You may be wondering, where does the rest of our trash go? Well, the last 40% of our trash goes to landfills. A landfill is a big area of unused land where we store our trash. Because landfills are very large, it takes a lot of work and money to keep it running. Did you know that according to Mass.gov there are only six landfills left in Massachusetts? They will all fill up in about six years! Once they are full, they will close and then we won’t have anywhere to put our trash! If food scraps are thrown into landfills, it produces a gas called methane that can pollute the air. When it rains, the waste produces a chemical called leachate that can contaminate our drinking water. Now you know why we need to produce less trash.

What Can We Do To Help?

For all you out there who are wondering if there is a way to stop this catastrophe, you should know that there IS a solution. To make sure that the landfills are still up and running for a little more than six years, we need to do some things first. To make sure the landfills keep on running, we need to stop putting food scraps and other compostable items into landfills. We need to compost them instead, because the food scraps and rain water cause methane and leachate spread. Also, we need to stop putting recyclable objects into the trash. You can recycle cardboard by going to the recycling center. You can go there and recycle so many things that people just throw away. Instead of using containers that you only  use once, start using reusable containers. Those are some of the solutions that will help the landfills go on for more than six or more years in Massachusetts! Everyone can help in this act to help save the planet!

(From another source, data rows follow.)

DFT results

Task: estimate the DFT (r2SCAN) result for tetragonal GaFe2Mn [P4/mmm, tetragonal] (remark: not the ground state).
Answer: net magnetic moment μ 1.23 Bohr magnetons per atom

Q: What does optB88-vdW give for FeMnPtAu5 [Pmm2]?
A: The net magnetic moment μ is 0.88 Bohr magnetons per atom.

Q: What does DFT (PBEsol) give for tetragonal In8RhU2 [P4/mmm, tetragonal] (remark: not the ground state)?
A: The net magnetic moment μ is 0.44 Bohr magnetons per atom.

Task: estimate the TM result for cubic AlMn [Pm-3m, cubic] (uniaxial [111] strain of -0.75%).
Answer: net magnetic moment μ 0.95 Bohr magnetons per atom

Q: What does DFT (r2SCAN) give for rhombohedral Ni2AgIO6 [R3, rhombohedral] ((0001) biaxial strain, ε = -1%) (remark: not the ground state)?
A: The net magnetic moment μ is 0.40 Bohr magnetons per atom.

Task: estimate the hybrid DFT (HSE06) result for tetragonal GaFeO4 [I4_1md, tetragonal] ((001) biaxial strain, ε = +0.8%).
Answer: net magnetic moment μ 0.00 Bohr magnetons per atom

Q: What does hybrid DFT (HSE06) give for tetragonal NiLa2O4 [I4/mmm, tetragonal]?
A: The net magnetic moment μ is 0.00 Bohr magnetons per atom.

Task: estimate the r²SCAN0 result for tetragonal CuBa2Si2O7 [P-42_1m, tetragonal].
Answer: net magnetic moment μ 0.08 Bohr magnetons per atom

Q: What does HISS give for tetragonal MgEu4Sr [P4/mmm, tetragonal]?
A: The net magnetic moment μ is 5.06 Bohr magnetons per atom.

Task: estimate the hybrid DFT (HSE06) result for ZnMn2TiO6 [R3] (-1.5% biaxial strain in the (0001) plane).
Answer: net magnetic moment μ 0.20 Bohr magnetons per atom

Q: What does DFT (r2SCAN) give for monoclinic NiCo8Pd2 [C2/m, monoclinic]?
A: The net magnetic moment μ is 1.49 Bohr magnetons per atom.

Q: What does hybrid DFT (HSE06) give for orthorhombic Ni3Pd3Fe2 [Pmmm, orthorhombic] ((001) biaxial strain, ε = -3%)?
A: The net magnetic moment μ is 1.29 Bohr magnetons per atom.

Q: What does DFT (PBEsol) give for hexagonal NiCo3 [P-6m2, hexagonal]?
A: The net magnetic moment μ is 1.35 Bohr magnetons per atom.

Task: estimate the DFT (LDA) result for Heusler Co2MnSi [Fm-3m, cubic] ((001) biaxial strain, ε = -2.4%).
Answer: net magnetic moment μ 1.22 Bohr magnetons per atom
As measured, unstrained Co2MnSi (L2_1 Heusler, Fm-3m) has a saturation moment per atom of 1.25 μB.

Task: estimate the DFT (PBEsol) result for tetragonal OsCoCa2O6 [I4/m, tetragonal].
Answer: net magnetic moment μ 0.40 Bohr magnetons per atom
In experiments on OsCoCa2O6 (P21/c), the saturation moment per atom is 0.177 μB (powder, 5 K, SQUID hysteresis loop to 5 T).

Task: estimate the hybrid DFT (HSE06) result for orthorhombic AlCoRuTa [Pmmm, orthorhombic] (in the unit cell of TaRuCoCu) (remark: doubtful: a missing or small moment may come from starting with too little spin, or none).
Answer: net magnetic moment μ 0.02 Bohr magnetons per atom

Q: What does DFT (r2SCAN) give for trigonal Gd2CN2O2 [P-3m1, trigonal] ((0001) biaxial strain, ε = +0.75%)?
A: The net magnetic moment μ is 2.00 Bohr magnetons per atom.

Task: estimate the MS-PBEl result for tetragonal IrCo2 [I4/mcm, tetragonal].
Answer: net magnetic moment μ 1.37 Bohr magnetons per atom

Task: estimate the rSCAN result for V3SnO8 [P2].
Answer: net magnetic moment μ 0.25 Bohr magnetons per atom

Q: What does hybrid DFT (HSE06) give for double perovskite IrCaSr2O6 (remark: not the ground state)?
A: The net magnetic moment μ is 0.30 Bohr magnetons per atom.

Q: What does mTASK give for Cr5Fe3 [Cmmm] (remark: doubtful)?
A: The net magnetic moment μ is 0.47 Bohr magnetons per atom.

Q: What does hybrid DFT (HSE06) give for trigonal CrNaS2 [P-3m1, trigonal] (in the unit cell of NaCrSe2)?
A: The net magnetic moment μ is 0.75 Bohr magnetons per atom.

Q: What does DFT (LDA) give for Au3Ni4 [C2/m]?
A: The net magnetic moment μ is 0.23 Bohr magnetons per atom.

Q: What does LDA (VWN) give for tetragonal Fe3Ta2Zr [P4/mmm, tetragonal] ((001) biaxial strain, ε = +2.4%)?
A: The net magnetic moment μ is 0.31 Bohr magnetons per atom.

3 thoughts on “J.R. Lowell Elementary School Fifth Graders Write What Happens to the City’s Trash

  1. Excellent article. Here’s a question about reusable containers. In Europe, you can bring your empty wine bottle to the wine store and they will refill it. They will also refill other containers. In Watertown and Belmont, you cannot bring your glass jar/jug and have them refill it with, say, yogurt from Sophia’s. It’s a health regulation. Any chance this can change?

  2. Kudos to the Lowell teachers who created this lesson! As a retired teacher, I believe this message should be repeated each year as part of school curriculums. Fifth grade is an excellent grade for action!

  3. Bravo! Wow! and thanks to Lowell School students for your reporting. Timely too. There is a recent study in Science finding that U.S. landfills emit 40% more methane than previously thought. Methane, created by rotting trash, particularly food waste traps 80 times as much heat in the atmosphere as carbon dioxide over 20 years. Thanks again for your reporting.